The information you're looking for is out there. And plenty of it. Mountains of it. The problem is, its not all in one place. There is no one stop shopping for the info you're asking for. And for good reason. 10 cackozillion transformational alloys, and varying thicknesses, and ranges of chemistries, etc.
I think on the level of technicality you are looking for you start with a CCT diagram for your particular alloy. Determine what cooling rates yield what microstructure and prescipitations, intermetallics, carbides, etc., and then determine the effects of any heat regime imposed upon that material. Your instincts I think are correct. There is 'in general' more response due to heat input than there is preheat or interpass temps, simply because, in my opinion, heat input is a measure of an actual imposing of energy upon the weld, whereas preheat and interpass temp control is a slowing down of the dissipation of the already imposed thermal energy, and the fact that the critical transformaition temps are most often well above those temps controlled by PH and IP, though there are notable exceptions.

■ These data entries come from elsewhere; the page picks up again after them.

Simulation summary

Calculations on the reaction 1/2 S2(g) → S(surface) on initially clean Mo(100) after adsorption of 15.2 S atoms per nm² (0.79 nm² cell) with r2SCAN+rVV10 (remark: this method missed its lab check; a rebuilt layer, which a real surface needn't reach; r2SCAN+rVV10's magnetism here may be an artefact) yield a mean reaction energy (from zero up to this coverage) of -3.00 eV and a mean reaction energy (from 10.1 per nm² up to this coverage) of -1.51 eV. Calculations on the reaction HCl(g) → HCl(surface, split or whole) on HCl/In₂O₃(111) (bixbyite phase, coverage 3.4 nm⁻², clean starting surface) (1.78 nm² cell) with HSE06//r2SCAN+rVV10 (remark: not checked against measurements) yield a mean reaction energy (from zero up to this coverage) of -1.77 eV and a mean reaction energy (from 1.7 per nm² up to this coverage) of -1.22 eV. Calculations on the reaction H(surface) + 1/2 F2(g) → F(surface) + 1/2 H2(g) on Si₀.₅Ge₀.₅(100)-(2×1), initially with one H on each dimer atom, in which 0.8 H per nm² have been swapped for F (1.23 nm² cell) with HSE06//r2SCAN+rVV10 (remark: r2SCAN+rVV10 missed its lab check on metals; one random arrangement of the alloy) yield a mean reaction energy (from zero up to this coverage) of -3.75 eV. With rev-vdW-DF2//r2SCAN+rVV10, we obtain for the reaction S(g) → S(surface) on initially clean Cu(110) after adsorption of 1.4 S atoms per nm² (0.72 nm² cell) (remark: r2SCAN+rVV10 missed its lab check) a mean reaction energy (from zero up to this coverage) of -4.91 eV. Calculations on the reaction HCl(g) → Cl(surface) + 1/2 H2(g) on initially bare Ag(100), after adsorbing 6.0 Cl per nm² (1.33 nm² cell) with RPBE//r2SCAN+rVV10 (remark: r2SCAN+rVV10 missed its lab check) yield a mean reaction energy (from zero up to this coverage) of -0.42 eV. Calculations on the reaction HF(g) → HF(surface, split or whole) on NH₂/NH₃-terminated AlN(0001) (3:1, one ligand on every top Al) after HF adsorption at 4.0 nm⁻² (1.00 nm² cell) with r2SCAN+rVV10 (remark: not checked against measurements; the polar slab has an unscreened field) yield a mean reaction energy (from zero up to this coverage) of -1.79 eV and a mean reaction energy (from 2.0 per nm² up to this coverage) of -1.93 eV. Calculations on the reaction HCl(g) → Cl(surface) + 1/2 H2(g) on initially bare Ni(111), after adsorbing 6.4 Cl per nm² (0.62 nm² cell) with RPBE//r2SCAN+rVV10 (remark: r2SCAN+rVV10 missed its lab check; its electronic state is in doubt) yield a mean reaction energy (from zero up to this coverage) of -0.76 eV. Calculations on the reaction HCl(g) → Cl(surface) + 1/2 H2(g) on initially clean Al(111) after adsorption of 4.8 Cl atoms per nm² (0.83 nm² cell) with rev-vdW-DF2//r2SCAN+rVV10 (remark: r2SCAN+rVV10 missed its lab check; a rebuilt layer, which a real surface needn't reach) yield a mean reaction energy (from zero up to this coverage) of -1.31 eV. With RPBE//r2SCAN+rVV10, we obtain for the reaction HCl(g) → Cl(surface) + 1/2 H2(g) on initially clean Ru(0001) after adsorption of 15.9 Cl atoms per nm² (0.76 nm² cell) (remark: r2SCAN+rVV10 missed its lab check; a rebuilt layer, which a real surface needn't reach) a mean reaction energy (from zero up to this coverage) of 0.03 eV. With rev-vdW-DF2//r2SCAN+rVV10, we obtain for the reaction O(surface) + 2 HBr(g) → 2 Br(surface) + H2O(g) on initially bare monoclinic HfO2(-111), after replacing 6.9 O per nm² by 2 Br each (1.31 nm² cell) (remark: not checked against measurements; a rebuilt layer, which a real surface needn't reach) a mean reaction energy (from zero up to this coverage) of -0.48 eV and a mean reaction energy (from 5.3 per nm² up to this coverage) of 0.53 eV. Calculations on the reaction HCl(g) → HCl(surface, split or whole) on HCl/Ge(100) at a coverage of 0.8 HCl per nm², starting from the clean p(2×2) buckled-dimer surface (1.28 nm² cell) with HSE06//r2SCAN+rVV10 (remark: r2SCAN+rVV10 missed its lab check on metals) yield a mean reaction energy (from zero up to this coverage) of -1.74 eV. With rev-vdW-DF2//r2SCAN+rVV10, we obtain for the reaction HBr(g) → HBr(surface, split or whole) on clean (100) surface of MgO following HBr adsorption to a coverage of 11.4 molecules/nm² (1.41 nm² cell) (remark: not checked against measurements; a rebuilt layer, which a real surface needn't reach) a mean reaction energy (from zero up to this coverage) of -0.96 eV and a mean reaction energy (from 8.5 per nm² up to this coverage) of -0.41 eV. Calculations on the reaction O(surface) + 2 HF(g) → 2 F(surface) + H2O(g) on reconstructed, F-bearing fluorinated wurtzite ZnO(101̄0) after substitution of F for O (4.5 O sites per nm², 2 F per site) (1.34 nm² cell) with rev-vdW-DF2//r2SCAN+rVV10 (remark: not checked against measurements; a rebuilt layer, which a real surface needn't reach) yield a mean reaction energy (from zero up to this coverage) of -1.07 eV and a mean reaction energy (from 3.0 per nm² up to this coverage) of -0.85 eV. Calculations on the reaction H(g) → H(surface) on initially bare amorphous InGaZnO4, after adsorbing 3.4 H per nm² (1.16 nm² cell) with RPBE//r2SCAN+rVV10 (remark: not checked against measurements; a rebuilt layer, which a real surface needn't reach; one patch of a glass that a learned potential made) yield a mean reaction energy (from zero up to this coverage) of -2.99 eV. Calculations on the reaction O(surface) + 2 HF(g) → 2 F(surface) + H2O(g) on restructured bare (010)-oriented beta-Ga₂O₃ surface after exchanging 2.9 × 10¹⁴ O atoms/cm² for 2 F apiece (1.37 nm² cell) with RPA@PBEsol//r2SCAN+rVV10 (remark: not checked against measurements; a rebuilt layer, which a real surface needn't reach) yield a mean reaction energy (from zero up to this coverage) of -2.15 eV. Calculations on the reaction OH(surface) + HF(g) → F(surface) + H2O(g) on rearranged variant of OH/a-Al₂O₃ after 0.9 F-for-OH substitutions per nm² (1.11 nm² cell) with HSE06//r2SCAN+rVV10 (remark: not checked against measurements; one patch of a glass that a learned potential made) yield a mean reaction energy (from zero up to this coverage) of -0.61 eV. Calculations on the reaction F(g) → F(surface) on initially clean W(110) after adsorption of 7.1 F atoms per nm² (0.85 nm² cell) with rev-vdW-DF2//r2SCAN+rVV10 (remark: r2SCAN+rVV10 missed its lab check) yield a mean reaction energy (from zero up to this coverage) of -5.14 eV. Calculations on the reaction 1/2 S2(g) → S(surface) on initially bare Ir(111), after adsorbing 5.2 S per nm² (0.76 nm² cell) with rev-vdW-DF2//r2SCAN+rVV10 (remark: r2SCAN+rVV10 missed its lab check) yield a mean reaction energy (from zero up to this coverage) of -3.00 eV and a mean reaction energy (from 3.9 per nm² up to this coverage) of -2.91 eV. With rev-vdW-DF2//r2SCAN+rVV10, we obtain for the reaction Br(g) → Br(surface) on initially bare Au(100), after adsorbing 11.9 Br per nm² (1.34 nm² cell) (remark: r2SCAN+rVV10 missed its lab check; a rebuilt layer, which a real surface needn't reach) a mean reaction energy (from zero up to this coverage) of -1.99 eV. Calculations on the reaction HI(g) → I(surface) + 1/2 H2(g) on initially clean Pt(111) after adsorption of 11.2 I atoms per nm² (0.80 nm² cell) with rev-vdW-DF2//r2SCAN+rVV10 (remark: r2SCAN+rVV10 missed its lab check; a rebuilt layer, which a real surface needn't reach; r2SCAN+rVV10's magnetism here may be an artefact) yield a mean reaction energy (from zero up to this coverage) of -0.94 eV. Calculations on the reaction HBr(g) → HBr(surface, split or whole) on initially clean, siloxane-terminated α-quartz SiO₂(0001) surface after adsorption of 2.8 HBr molecules per nm² (1.44 nm² cell) with RPBE//r2SCAN+rVV10 (remark: not checked against measurements; a rebuilt layer, which a real surface needn't reach) yield a mean reaction energy (from zero up to this coverage) of -0.41 eV and a mean reaction energy (from 1.4 per nm² up to this coverage) of -0.24 eV. Calculations on the reaction HF(g) → F(surface) + 1/2 H2(g) on F-covered Si(100) at 10.2 F atoms/nm², starting from the clean p(2×2) buckled-dimer surface (1.18 nm² cell) with rev-vdW-DF2//r2SCAN+rVV10 (remark: r2SCAN+rVV10 missed its lab check on metals; a rebuilt layer, which a real surface needn't reach) yield a mean reaction energy (from zero up to this coverage) of -1.69 eV. Calculations on the reaction HCl(g) → HCl(surface, split or whole) on initially bare rutile SnO2(110), after adsorbing 0.8 HCl per nm² (1.29 nm² cell) with r2SCAN+rVV10 (remark: not checked against measurements; sensitive to the slab's thickness) yield a mean reaction energy (from zero up to this coverage) of -2.47 eV. With rev-vdW-DF2//r2SCAN+rVV10, we obtain for the reaction 1/2 F2(g) → F(surface) on monolayer MoS2, after adsorbing 2.9 F per nm² (1.40 nm² cell) (remark: not checked against measurements; a rebuilt layer, which a real surface needn't reach; its electronic state is in doubt) a mean reaction energy (from zero up to this coverage) of -1.27 eV and a mean reaction energy (from 1.4 per nm² up to this coverage) of -1.67 eV.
Simulation summary

With DFT (PBEsol), we obtain for Sc2AlSi2 (space group No. 127) a bulk elastic modulus of 108 GPa. Calculations on NaMg4Ta4WRu2 (space group No. 123) with DFT (PBEsol) yield a bulk elastic modulus of 73 GPa.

First-principles data

- Ni2GeSi (Pmn21): MACE-MPA-0 (machine-learned potential) bulk modulus B_0 148 GPa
When Li2Au3F6 (C2/m) is calculated with SevenNet-0 (machine-learned potential), the formation energy is -1.36 eV atom⁻¹.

DFT results

- TiSiO4 [P-6m2]: SevenNet-l3i5+D3(BJ) (machine-learned potential) V/N 20.8 Å³/atom
- BaO6PbTi2 [P4/mmm], (110) in-plane biaxial strain of -1%: PBEsol V/N 12.2 Å³/atom
- hexagonal lithium iodide: PBE V/N 33.4 Å³/atom; vs experimental value: LiI (Fm-3m): volume 27.00 Å³/atom (diffraction)
- NiO6Se2Sr [C2/c]: PBE+U V/N 15.8 Å³/atom
- hcp Co [P63/mmc], -4.5% biaxial strain in the (0001) plane: SevenNet-l3i5 (machine-learned potential) V/N 10.0 Å³/atom; vs experimental value: unstrained Co (P63/mmc): volume 11.07 Å³/atom (diffraction)
- octalithium stannate [R-3]: PET-OMat-S (machine-learned potential) V/N 9.0 Å³/atom; vs experimental value: volume 8.77 Å³/atom (diffraction)
- AlCuInMn [P4mm]: PET-OMat-S (machine-learned potential) V/N 15.2 Å³/atom
- CsCl-type MnPd, uniaxial strain ∥ [001]: -2%: PBEsol V/N 14.3 Å³/atom; vs experimental value: unstrained MnPd (Pm-3m): volume 15.63 Å³/atom (diffraction)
Calculated properties

formula, symmetry, functional, bulk modulus [GPa]
Hf3SnO8, P2, r2SCAN, 191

DFT results

According to PBE0-D4//rev-vdW-DF2, W(C5H5)(CO)3H(s) (P21/c molecular crystal with 4 formula units in the primitive unit cell) (remark: the same calculation in rev-vdW-DF2 missed its lab check on differences between like compounds; melting and decomposition are ignored; this method overstates metal-organics' vapor pressures, on average over tenfold) has a log10 of the vapor pressure in Pa (25 °C) of 1.0, a log10 of the vapor pressure in Pa (75 °C) of 3.1, a log10 of the vapor pressure in Pa (125 °C) of 4.6 and a sublimation temperature at a vapor pressure of 1 Torr of 323 K. At the scalar-relativistic r2SCAN level, an isolated system of one neutral helium atom and one neutral thallium atom (lowest-energy electronic solution found, interaction potential in units of the bare nucleus–nucleus Coulomb energy) (remark: not checked against measurements) shows a screening function (0.35 Å apart) of 0.113, a screening function (0.4 Å apart) of 0.0911, a screening function (0.45 Å apart) of 0.0742 and a screening function (0.5 Å apart) of 0.0608.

Sorry, CCT = Constant Cooling Transformation diagram. They superimpose transformation C curves over cooling rates. So that you can determine that at X cooling rate you will realize Y transformation products. There are volumes of these diagrams available.
Jeff,
only an extremely short input from my side, if you allow.
"Heat Input" in welding is my absolute favourite for the past few years and everything I can learn on that is being absorbed as by a sponge.
I mean to have mentioned anytime to having a "very special attitude" on "Heat Input" (what ever this means) and have often tried to find the right words for expressing this attitude.
What I was not able to find words for, you were!
Quote:
"And for good reason. 10 cackozillion transformational alloys, and varying thicknesses, and ranges of chemistries, etc."
Unquote.
Thanks for that! :-)
Best regards,
Stephan